The semi-submersible
design consists of a rectangular pontoon and four columns, with mainly
modularized production facilities and the integrated drilling facilities,
as well as the living quarters, located in and on the upper hull. Mooring
of the floating offshore installation will be accomplished via a taut-leg
16-point mooring system with suction anchors. The mooring lines will have
a chain-wire-chain configuration and will use studless link mooring chain
at the surface.
The Bardex
mooring system will consist of 16 hydraulically actuated 6800 kN (1530
kip) stall capacity
Linear Chain Jack assemblies with chain stoppers and turndown sheave
arranged in four groups (four at each corner of the rig), four Hydraulic
Power Units (one at each corner), a programmable logic controller
assembly (PLC), and four local Control
Stations in control cabins (one at each corner).
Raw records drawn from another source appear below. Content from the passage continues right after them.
At the DFT (LDA) level, Hf₂ZrNbO₈ (Pmm2) shows a lattice constant a of 3.526 Å, a lattice constant b of 3.527 Å, a lattice constant c of 10.07 Å, a density of 8.868 g/cm³, a mean distance to the nearest neighbour of 2.045 Å and a shortest distance from Hf to its first shell of neighbours of 2.051 Å.
At the DFT-PBEsol level, GaAl5N3P3 (Cm) (-1% biaxial strain in the (001) plane) shows a lattice constant a of 12.42 Å, a lattice constant b of 3.443 Å, a lattice constant c of 8.593 Å, a density of 3.212 g/cm³, a mean distance to the nearest neighbour of 2.051 Å and a shortest distance from P to its first shell of neighbours of 2.229 Å.
According to DFT-PBEsol, Ge₅S₂Se₃ (Immm) (at 1 GPa) has a lattice constant a of 3.846 Å, a lattice constant b of 5.448 Å, a lattice constant c of 19.24 Å, a density of 5.471 g/cm³, a mean distance to the nearest neighbour of 2.698 Å and a shortest distance from S to its first shell of neighbours of 2.665 Å.
In the lab, unstrained CuInSe2 (chalcopyrite, I-42d) shows a density of 5.65 g/cm³. In the lab, unstrained CuInSe2 (tetragonal, I-42d) shows a = 5.782, c = 11.62 Å. At the DFT-PBE level, chalcopyrite CuInSe2 (I-42d) (-1% biaxial strain in the (001) plane) shows a lattice constant a of 5.811 Å, a lattice constant c of 11.96 Å, a density of 5.533 g/cm³, a mean distance to the nearest neighbour of 2.494 Å, a shortest distance from Se to its first shell of neighbours of 2.443 Å and a longest distance from Se to its first shell of neighbours of 2.647 Å.
At the DFT-PBEsol level, MnFe2 (C2/m) (remark: doubtful) shows a lattice constant a of 4.270 Å, a lattice constant b of 2.430 Å, a lattice constant c of 6.002 Å, a density of 8.889 g/cm³, a mean distance to the nearest neighbour of 2.417 Å and a β of the conventional cell of 91.21 °.
At the DFT-PBEsol level, SrTi₂ZrO₆ (P4/mmm) shows a lattice constant a of 3.859 Å, a lattice constant c of 7.649 Å, a density of 5.402 g/cm³, a mean distance to the nearest neighbour of 2.060 Å, a shortest distance from Sr to its first shell of neighbours of 2.729 Å and a longest distance from Sr to its first shell of neighbours of 2.864 Å.
According to DFT-PBEsol, Pt₂Co₂GeSi₃ (Pm) (-2.4% biaxial strain in the (001) plane) has a lattice constant a of 5.163 Å, a lattice constant b of 3.364 Å, a lattice constant c of 6.066 Å, a density of 10.48 g/cm³, a mean distance to the nearest neighbour of 2.332 Å and a shortest distance from Co to its first shell of neighbours of 2.300 Å.
At the DFT-PBEsol level, CoAgCu₂Al₆ (P3m1) (+0.8% uniaxial strain along [0001]) shows a lattice constant a of 4.132 Å, a lattice constant c of 10.10 Å, a density of 5.069 g/cm³, a mean distance to the nearest neighbour of 2.433 Å, a shortest distance from Cu to its first shell of neighbours of 2.435 Å and a longest distance from Cu to its first shell of neighbours of 2.875 Å.
Experimentally, unstrained CdAs2O6 (P-31m) has a = 4.827, c = 4.866 Å (293 K, diffraction). According to DFT-PBEsol, CdAs₂O₆ (P3̄1m) (-1.5% biaxial strain in the (0001) plane) has a lattice constant a of 4.807 Å, a lattice constant c of 4.957 Å, a density of 5.998 g/cm³, a mean distance to the nearest neighbour of 1.890 Å, a shortest distance from O to its first shell of neighbours of 1.838 Å and a longest distance from O to its first shell of neighbours of 1.838 Å.
When unstrained GeO2 (hexagonal quartz-like, P3121) is measured, the density is 4.28 g/cm³. When unstrained GeO2 (α-quartz type, P3121) is measured, a = 4.987, c = 5.652 Å (299 K). At the DFT-PBEsol level, alpha-quartz GeO2 (P3221) (-0.75% uniaxial strain along [1-100]) shows a lattice constant a of 4.962 Å, a lattice constant c of 5.698 Å, a density of 4.269 g/cm³, a mean distance to the nearest neighbour of 1.752 Å, a shortest distance from Ge to its first shell of neighbours of 1.751 Å and a longest distance from Ge to its first shell of neighbours of 1.758 Å.
In the lab, SrS (Fm-3m) at ambient pressure shows a = 6.019 Å and a density of 3.643 g/cm³. At the DFT-r2SCAN level, NaCl-type SrS (at 4.5 GPa) shows a lattice constant a of 5.901 Å, a density of 3.869 g/cm³, a mean distance to the nearest neighbour of 2.950 Å, a shortest distance from Sr to its first shell of neighbours of 2.950 Å, a longest distance from Sr to its first shell of neighbours of 2.950 Å and a change in volume of -7.066 %.
According to DFT (LDA), SnSi₅ (C2/m) (-1.5% biaxial strain in the (100) plane) has a lattice constant a of 13.18 Å, a lattice constant b of 3.887 Å, a lattice constant c of 11.03 Å, a density of 3.356 g/cm³, a mean distance to the nearest neighbour of 2.356 Å and a shortest distance from Si to its first shell of neighbours of 2.286 Å.
According to DFT-PBEsol, Pb₂SnTiO₆ (I4mm) has a lattice constant a of 5.657 Å, a lattice constant c of 8.084 Å, a density of 8.690 g/cm³ and a mean distance to the nearest neighbour of 2.076 Å.
At the DFT-PBEsol level, Co₃Mn₂S₂ (R3̄m) (-1.5% biaxial strain in the (0001) plane) shows a lattice constant a of 4.949 Å, a lattice constant c of 12.06 Å, a density of 6.832 g/cm³, a mean distance to the nearest neighbour of 2.217 Å, a shortest distance from Mn to its first shell of neighbours of 2.453 Å and a longest distance from Mn to its first shell of neighbours of 2.474 Å.
According to DFT (LDA), Ba2ZrPbO6 (P4/mmm) has a lattice constant a of 5.930 Å, a lattice constant c of 4.214 Å, a density of 7.499 g/cm³ and a mean distance to the nearest neighbour of 2.253 Å.
At the DFT-r2SCAN level, SrPdGa₃ (Cmcm) shows a lattice constant a of 6.429 Å, a lattice constant b of 10.42 Å, a lattice constant c of 6.012 Å, a density of 6.649 g/cm³, a mean distance to the nearest neighbour of 2.671 Å and a shortest distance from Pd to its first shell of neighbours of 2.515 Å.
At the rev-vdW-DF2 level, GaB₃N₂As₂ (Pmm2) (at 4 GPa) shows a lattice constant a of 3.166 Å, a lattice constant b of 5.909 Å, a lattice constant c of 5.486 Å, a density of 4.531 g/cm³, a mean distance to the nearest neighbour of 1.628 Å and a mean distance from the Ga site to its 2 nearest neighbours of 1.806 Å.
When unstrained NaNbN2 (R-3m) is measured, a = 3.144, c = 16.942 Å (single crystal, single-crystal diffraction). At the DFT-r2SCAN level, NaNbN₂ (R3̄m) (-1% uniaxial strain along [1-100]) shows a lattice constant a of 3.103 Å, a lattice constant c of 16.87 Å, a density of 5.064 g/cm³, a mean distance to the nearest neighbour of 2.192 Å, a shortest distance from N to its first shell of neighbours of 2.097 Å and a longest distance from N to its first shell of neighbours of 2.109 Å.
According to DFT-PBEsol, Hf₄ZrN₅ (R3̄m) (-1% biaxial strain in the (0001) plane) has a lattice constant a of 3.152 Å, a lattice constant c of 39.37 Å, a density of 12.87 g/cm³, a mean distance to the nearest neighbour of 2.232 Å, a shortest distance from N to its first shell of neighbours of 2.209 Å and a longest distance from N to its first shell of neighbours of 2.285 Å.
At the PBE+U level, EuPd₂Zn₂Al (P6/mmm) shows a lattice constant a of 9.404 Å and a lattice constant c of 4.406 Å.
At the DFT-PBEsol level, Fe₅Co₄Ni (P4/mmm) shows a lattice constant a of 2.819 Å, a lattice constant c of 13.81 Å, a density of 8.685 g/cm³, a mean distance to the nearest neighbour of 2.421 Å, a shortest distance from Co to its first shell of neighbours of 2.410 Å and a longest distance from Co to its first shell of neighbours of 2.819 Å.
When SrCd (Pm-3m) is measured, a = 4.011 Å (CsCl type). According to DFT-PBE, CsCl-type SrCd has a lattice constant a of 4.071 Å, a density of 4.923 g/cm³ and a mean distance to the nearest neighbour of 3.526 Å.
According to PBE+D3(BJ), HfSnSSe3 (P3m1) has a lattice constant a of 3.743 Å, a lattice constant c of 12.06 Å, a density of 6.426 g/cm³, a mean distance to the nearest neighbour of 2.650 Å, a shortest distance from S to its first shell of neighbours of 2.553 Å and a longest distance from S to its first shell of neighbours of 2.553 Å.
At the DFT-r2SCAN level, SnGe4SeTe4 (Cm) (-2% biaxial strain in the (010) plane) shows a lattice constant a of 7.638 Å, a lattice constant b of 4.238 Å, a lattice constant c of 16.94 Å, a density of 6.084 g/cm³, a mean distance to the nearest neighbour of 2.755 Å and a shortest distance from Te to its first shell of neighbours of 2.772 Å.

Simulation summary

MgHg7Zn8S16 (No. 1), (1-12) facet by r2SCAN -> specific surface energy 0.44 J/m2
CrFeSb4 (No. 10) by r2SCAN -> formation energy 0.02 eV per atom
Mg3MoO6 (No. 148) by r2SCAN -> V/N 10.8 Å³/atom
CaBe2N2 (No. 140) by r2SCAN -> formation energy -1.27 eV per atom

First-principles data

Intact adsorbed H2O on bare α-Al2O3 (0001) substrate (θ = 0.73 nm⁻²) was studied in r2SCAN on r2SCAN+rVV10 geometries, where its vacuum level (VL) shift due to the adsorbate, referenced to the adsorbate-free surface equals -0.38 eV. Intact adsorbed MeSO3H on (101)-oriented α-cristobalite SiO2 with a single-silanol surface concentration of 4.9 × 10¹⁴ cm⁻² (θ = 0.61 nm⁻²) was studied in r2SCAN on r2SCAN+rVV10 geometries, where its vacuum level (VL) shift due to the adsorbate, referenced to the adsorbate-free surface equals 0.43 eV. Within r2SCAN on r2SCAN+rVV10 geometries, intact adsorbed SiMe3(OEt) on hydroxylated monoclinic HfO2(-111), with 2.3 terminal OH and 2.3 bridging OH per nm² (coverage 0.76 per nm²) is found to have a vacuum level (VL) shift due to the adsorbate, referenced to the adsorbate-free surface of -0.64 eV. Reacted SiMe3(NHSiMe3) (split into C3H9Si (on Si) and C3H10NSi (on Si)) on Si(100)-p(2×2) (clean, buckled dimers) (θ = 0.85 nm⁻²) was studied in r2SCAN on r2SCAN+rVV10 geometries (remark: other products may be lower), where its vacuum level (VL) shift due to the adsorbate, referenced to the adsorbate-free surface equals -0.71 eV. Within r2SCAN on r2SCAN+rVV10 geometries, intact adsorbed acetylacetone (enol) on bare GaAs (110) substrate (θ = 0.74 nm⁻²) is found to have a vacuum level (VL) shift due to the adsorbate, referenced to the adsorbate-free surface of -1.16 eV. Within r2SCAN on r2SCAN+rVV10 geometries, reacted NF3 (split into FNO (with O from the slab, with no bond to the surface), F (on Ga and Zn) and F (on Ga)) on amorphous InGaZnO4 surface with OH at an areal density of 6.9 nm⁻² (θ = 0.86 nm⁻²) (remark: one small patch, and a learned potential made the glass; the surface is metastable, as it has a lower form; other products may be lower) is found to have a vacuum level (VL) shift due to the adsorbate, referenced to the adsorbate-free surface of 0.27 eV. Within r2SCAN on r2SCAN+rVV10 geometries, reacted AlMe2Cl (split into C2H6Al (on O) and Cl (on Zn)) on hydroxyl-terminated wurtzite ZnO(0001) with bridging OH at a surface density of 5.6 nm⁻² (θ = 0.92 nm⁻²) (remark: the slab has an unscreened polarization field; other products may be lower) is found to have a vacuum level (VL) shift due to the adsorbate, referenced to the adsorbate-free surface of 1.82 eV. Intact adsorbed PH3 on bare β-Si3N4(0001) (coverage 0.67 per nm²) was studied in r2SCAN on r2SCAN+rVV10 geometries (remark: the surface is metastable, as it has a lower form; at best metastable, as a reacted form is lower), where its vacuum level (VL) shift due to the adsorbate, referenced to the adsorbate-free surface equals -0.69 eV. Within r2SCAN on r2SCAN+rVV10 geometries, the adsorbed product of the step OH* + EtSH → SEt* + H2O on hexagonal La2O3(0001) hydroxylated to 10.0 OH groups/nm² (θ = 0.83 nm⁻²) (remark: one of several forms of this termination; the surface is metastable, as it has a lower form; the product may have lower forms) is found to have a vacuum level (VL) shift due to the adsorbate, referenced to the adsorbate-free surface of 0.22 eV. The adsorbed product of the step OH* + EtSH → SEt* + H2O on bixbyite-phase Y2O3(111) after hydroxylation, with 3.1 OH/nm² in bridging positions (θ = 0.52 nm⁻²) was studied in r2SCAN on r2SCAN+rVV10 geometries (remark: the product may have lower forms), where its vacuum level (VL) shift due to the adsorbate, referenced to the adsorbate-free surface equals 0.09 eV. Intact adsorbed AlMe3 on AlN(0001) with NH3 adsorbed on a quarter of the first-layer Al atoms and NH2 on all the others (θ = 1.00 nm⁻²) was studied in r2SCAN on r2SCAN+rVV10 geometries (remark: the slab has an unscreened polarization field), where its vacuum level (VL) shift due to the adsorbate, referenced to the adsorbate-free surface equals 1.15 eV. Within r2SCAN on r2SCAN+rVV10 geometries, the adsorbed product of the step O-H* + Hf(NMe2)4 → O-Hf(NMe2)3* + HNMe2 on bixbyite-phase In2O3(111) after hydroxylation, with 3.4 OH/nm² in bridging positions (θ = 0.56 nm⁻²) (remark: the product may have lower forms) is found to have a vacuum level (VL) shift due to the adsorbate, referenced to the adsorbate-free surface of 0.35 eV. The adsorbed product of the step Si-H* + HfCl4 → Si-HfCl3* + HCl on (2×1)-reconstructed Si0.5Ge0.5(100) with each dimer atom capped by a single H (θ = 0.82 nm⁻²) was studied in r2SCAN on r2SCAN+rVV10 geometries (remark: one random arrangement of the alloy; the product may have lower forms), where its vacuum level (VL) shift due to the adsorbate, referenced to the adsorbate-free surface equals 0.12 eV. Within r2SCAN on r2SCAN+rVV10 geometries, reacted SiH2Cl2 (split into SiH2 (on O) and 2 × Cl (on Zr)) on hydroxylated (-111) surface of monoclinic ZrO2 with 4.5 bridging OH groups per nm² (θ = 0.75 nm⁻²) (remark: other products may be lower) is found to have a vacuum level (VL) shift due to the adsorbate, referenced to the adsorbate-free surface of 0.64 eV. Intact adsorbed MeOH on Ge(100)-p(2×2) (clean, buckled dimers) (θ = 0.78 nm⁻²) was studied in r2SCAN on r2SCAN+rVV10 geometries, where its vacuum level (VL) shift due to the adsorbate, referenced to the adsorbate-free surface equals -0.51 eV.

The mooring system
will be an active system capable of maneuvering the PDQ unit over the
subsea wells.
The Bardex
Linear Chain Jack assemblies will be used to haul in or pay out each mooring
chain in a series of coordinated operations--consisting of latching, jacking
and unlatching--and to hold the mooring chains during idle periods of
operation. Being a true linear device, the Bardex chain jack lifts the
chain in a straight line throughout the lifting sequence. There are no
induced link bending stresses and interlink wear inherent when jacking
the chain and simultaneously bending it around a shoe or wildcat. The
latches in Bardex linear chain jack assemblies are hydraulically actuated
and mechanically interlocked so that one latch set cannot be disengaged
unless the other latch set is engaged. Transfer of the load onto the latches
is made only after the latches are engaged. The latches contain machined
contoured pockets to cradle the chain and maximize the chain contact surface
to reduce chain deformation and wear.
The system's
PLC will contain all of the control logic necessary for remote automatic
operation and will monitor chain jack cylinder position, latch and chain
load status as well as chain stopper load and line-out status. The Bardex
control system also will provide the capability of operating the chain
jacks in manual mode. The system also will be linked to the central control
station located in the process control room on the semi-submersible to
allow monitoring and operating the functions of chain pay-out/haul-in,
jacking speed, static and dynamic tension, hydraulic pressure, hydraulic
oil temperature, and cooling water temperature.
Delivery
of the mooring system is scheduled for the fourth quarter of 2002. Daewoo
Shipbuilding & Marine Engineering is building the semi-submersible at
its fabrication yard in Okpo, Korea. Initial production from the Thunder
Horse project is expected by early 2005.